Pitching Mechanics, Injuries, The Verducci Effect, and Pitcher Abuse
Points
3/26/2011
While I am plainly quite frustrated by Tom Verducci's tendency
to draw upon my ideas without citing me as the originator of those
ideas, I do think there
is some overlap between our ideas. In particular, I believe my
work may help to explain what Tom Verducci is seeing with the Verducci Effect (aka the Year-After
Effect).
The Verducci Effect
The Verducci Effect is the
observation that pitchers under the age of 25, whose innings
pitched increase by
more than 30 innings from one year to the next, seem to experience
higher rates of injuries. The thing about the Verducci Effect is
that, while it does seem to hold for
some pitchers, it doesn't hold for all pitchers. While some of the
pitchers who are predicted to run into problems break down as
expected, others don't. As a result, that calls into question the
idea that the
increase in workload from one year to the next is solely
responsible for those pitchers' injury problems.
I believe that the
critical, missing variable is the pitcher's mechanics. When you
look at the victims of the Verducci Effect, you see many pitchers
with problematic pitching mechanics and/or timing problems. I believe that what Tom Verducci is seeing
is an interaction
between overuse/abuse and (poor) pitching mechanics. I believe that
explains why some at-risk pitchers are injured but others, who experience
the same innings jumps, don't experience injury problems.
Poor Pitching Mechanics and PAP
Similarly, I think the idea of Pitcher Abuse Points (PAP or
PAP3) demonstrates an interaction between abuse and pitching
mechanics. For a while, I had a hard time taking PAP and PAP3 seriously,
given that (injury-free) Randy Johnson was at the top of the list.
How can abuse, at least as the people behind PAP define it, be bad if Randy Johnson can
tolerate more abuse than anyone and emerge from it unscathed?

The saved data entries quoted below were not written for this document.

Relaxed surfaces of Ta3C (C2/m)

Miller indices refer to the conventional cell with roughly a = 5.2 Å, b = 3.2 Å, c = 7.5 Å, beta = 103.2°. A slab's termination, or an adsorbate's site, needn't be the most stable one. Unless it was free, the lattice is the bulk crystal's, which may come from another functional.

A (100) slab (4 C and 12 Ta atoms), relaxed in RPBE:
16
Lattice="3.179 0 0 0 7.769 0 0 0 23.3261" pbc="T T F"
Ta 0 4.569 7.559
C 1.589 3.072 7.693
Ta 1.589 6.888 8.285
Ta 0 1.685 8.355
Ta 1.589 3.81 9.908
C 0 2.312 10.386
Ta 0 6.185 10.514
Ta 1.589 0.86 10.906
Ta 0 3.056 12.42
Ta 1.589 5.5 12.812
C 1.589 1.604 12.94
Ta 0 0.106 13.418
Ta 1.589 2.23 14.971
Ta 0 4.796 15.041
C 0 0.843 15.634
Ta 1.589 7.116 15.767

A (100) slab with H added as an adsorbate (8 C, 1 H and 24 Ta atoms), relaxed in RPBE with the first 16 atoms held:
33
Lattice="6.358 0 0 0 7.769 0 0 0 23.3261" pbc="T T F"
Ta 0 4.569 6.309
Ta 3.179 4.569 6.309
C 1.589 3.072 6.443
C 4.768 3.072 6.443
Ta 1.589 6.888 7.035
Ta 4.768 6.888 7.035
Ta 0 1.685 7.105
Ta 3.179 1.685 7.105
Ta 1.589 3.81 8.658
Ta 4.768 3.81 8.658
C 0 2.312 9.136
C 3.179 2.312 9.136
Ta 0 6.185 9.264
Ta 3.179 6.185 9.264
Ta 1.589 0.86 9.656
Ta 4.768 0.86 9.656
Ta 0 3.058 11.165
Ta 3.179 3.062 11.168
Ta 1.586 5.504 11.578
Ta 4.772 5.504 11.578
C 1.589 1.609 11.687
C 4.769 1.609 11.687
Ta 0 0.114 12.182
Ta 3.179 0.117 12.172
Ta 1.592 2.264 13.71
Ta 4.766 2.264 13.71
Ta 0 4.81 13.813
Ta 3.179 4.813 13.803
C 0 0.893 14.396
C 3.179 0.877 14.375
Ta 1.6 7.172 14.543
Ta 4.758 7.172 14.542
H 0 6.119 15.336

A (100) slab with H added as an adsorbate (8 C, 1 H and 24 Ta atoms), relaxed in RPBE with the first 16 atoms held:
33
Lattice="6.358 0 0 0 7.769 0 0 0 23.3261" pbc="T T F"
Ta 0 4.569 6.309
Ta 3.179 4.569 6.309
C 1.589 3.072 6.443
C 4.768 3.072 6.443
Ta 1.589 6.888 7.035
Ta 4.768 6.888 7.035
Ta 0 1.685 7.105
Ta 3.179 1.685 7.105
Ta 1.589 3.81 8.658
Ta 4.768 3.81 8.658
C 0 2.312 9.136
C 3.179 2.312 9.136
Ta 0 6.185 9.264
Ta 3.179 6.185 9.264
Ta 1.589 0.86 9.656
Ta 4.768 0.86 9.656
Ta 0.001 3.053 11.173
Ta 3.178 3.053 11.173
Ta 1.589 5.494 11.565
Ta 4.768 5.491 11.569
C 1.589 1.601 11.685
C 4.768 1.597 11.687
Ta 0.001 0.101 12.166
Ta 3.178 0.101 12.166
Ta 1.589 2.232 13.717
Ta 4.768 2.221 13.716
Ta 0.004 4.773 13.828
Ta 3.175 4.773 13.828
C 0.003 0.839 14.391
C 3.176 0.839 14.391
Ta 1.589 7.129 14.528
Ta 4.768 7.122 14.5
H 4.768 5.215 15.058

A (100) slab with N added as an adsorbate (8 C, 1 N and 24 Ta atoms), relaxed in RPBE with the first 16 atoms held:
33
Lattice="6.358 0 0 0 7.769 0 0 0 23.3261" pbc="T T F"
Ta 0 4.569 6.309
Ta 3.179 4.569 6.309
C 1.589 3.072 6.443
C 4.768 3.072 6.443
Ta 1.589 6.888 7.035
Ta 4.768 6.888 7.035
Ta 0 1.685 7.105
Ta 3.179 1.685 7.105
Ta 1.589 3.81 8.658
Ta 4.768 3.81 8.658
C 0 2.312 9.136
C 3.179 2.312 9.136
Ta 0 6.185 9.264
Ta 3.179 6.185 9.264
Ta 1.589 0.86 9.656
Ta 4.768 0.86 9.656
Ta 0.01 3.046 11.189
Ta 3.169 3.046 11.189
Ta 1.589 5.494 11.531
Ta 4.768 5.487 11.556
C 1.589 1.569 11.707
C 4.768 1.585 11.676
Ta 0.003 0.079 12.162
Ta 3.176 0.079 12.162
Ta 4.768 2.173 13.691
Ta 1.589 2.173 13.8
Ta 3.195 4.717 13.858
Ta 6.342 4.717 13.858
C 0.006 0.778 14.378
C 3.173 0.778 14.378
Ta 1.589 7.073 14.501
Ta 4.768 7.099 14.559
N 1.589 4.016 14.818

A (100) slab with N added as an adsorbate (8 C, 1 N and 24 Ta atoms), relaxed in RPBE with the first 16 atoms held:
33
Lattice="6.358 0 0 0 7.769 0 0 0 23.3261" pbc="T T F"
Ta 0 4.569 6.309
Ta 3.179 4.569 6.309
C 1.589 3.072 6.443
C 4.768 3.072 6.443
Ta 1.589 6.888 7.035
Ta 4.768 6.888 7.035
Ta 0 1.685 7.105
Ta 3.179 1.685 7.105
Ta 1.589 3.81 8.658
Ta 4.768 3.81 8.658
C 0 2.312 9.136
C 3.179 2.312 9.136
Ta 0 6.185 9.264
Ta 3.179 6.185 9.264
Ta 1.589 0.86 9.656
Ta 4.768 0.86 9.656
Ta 3.181 3.065 11.169
Ta 6.356 3.065 11.169
Ta 1.589 5.512 11.551
Ta 4.768 5.505 11.559
C 1.589 1.591 11.68
C 4.768 1.602 11.683
Ta 3.182 0.109 12.202
Ta 6.355 0.109 12.202
Ta 1.589 2.2 13.69
Ta 4.768 2.269 13.715
Ta 3.222 4.842 13.868
Ta 6.315 4.842 13.868
C 3.191 0.897 14.423
C 6.346 0.897 14.423
Ta 4.768 7.181 14.5
Ta 1.589 7.198 14.674
N 1.589 5.175 14.992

What I think is going on is that abuse worsens the effects of
problematic — or perhaps even just borderline — pitching
mechanics and helps to explain why some pitchers break down
sooner, or worse, than others. For instance, I think the idea of
abuse helps to explain why Mark Prior, despite having remarkably
similar pitching mechanics to Anthony
Reyes, broke down much sooner than Anthony Reyes did. I think
abuse suggests that the people who hate Dusty Baker, and who have
labeled him Butcher Baker, may indeed have a point.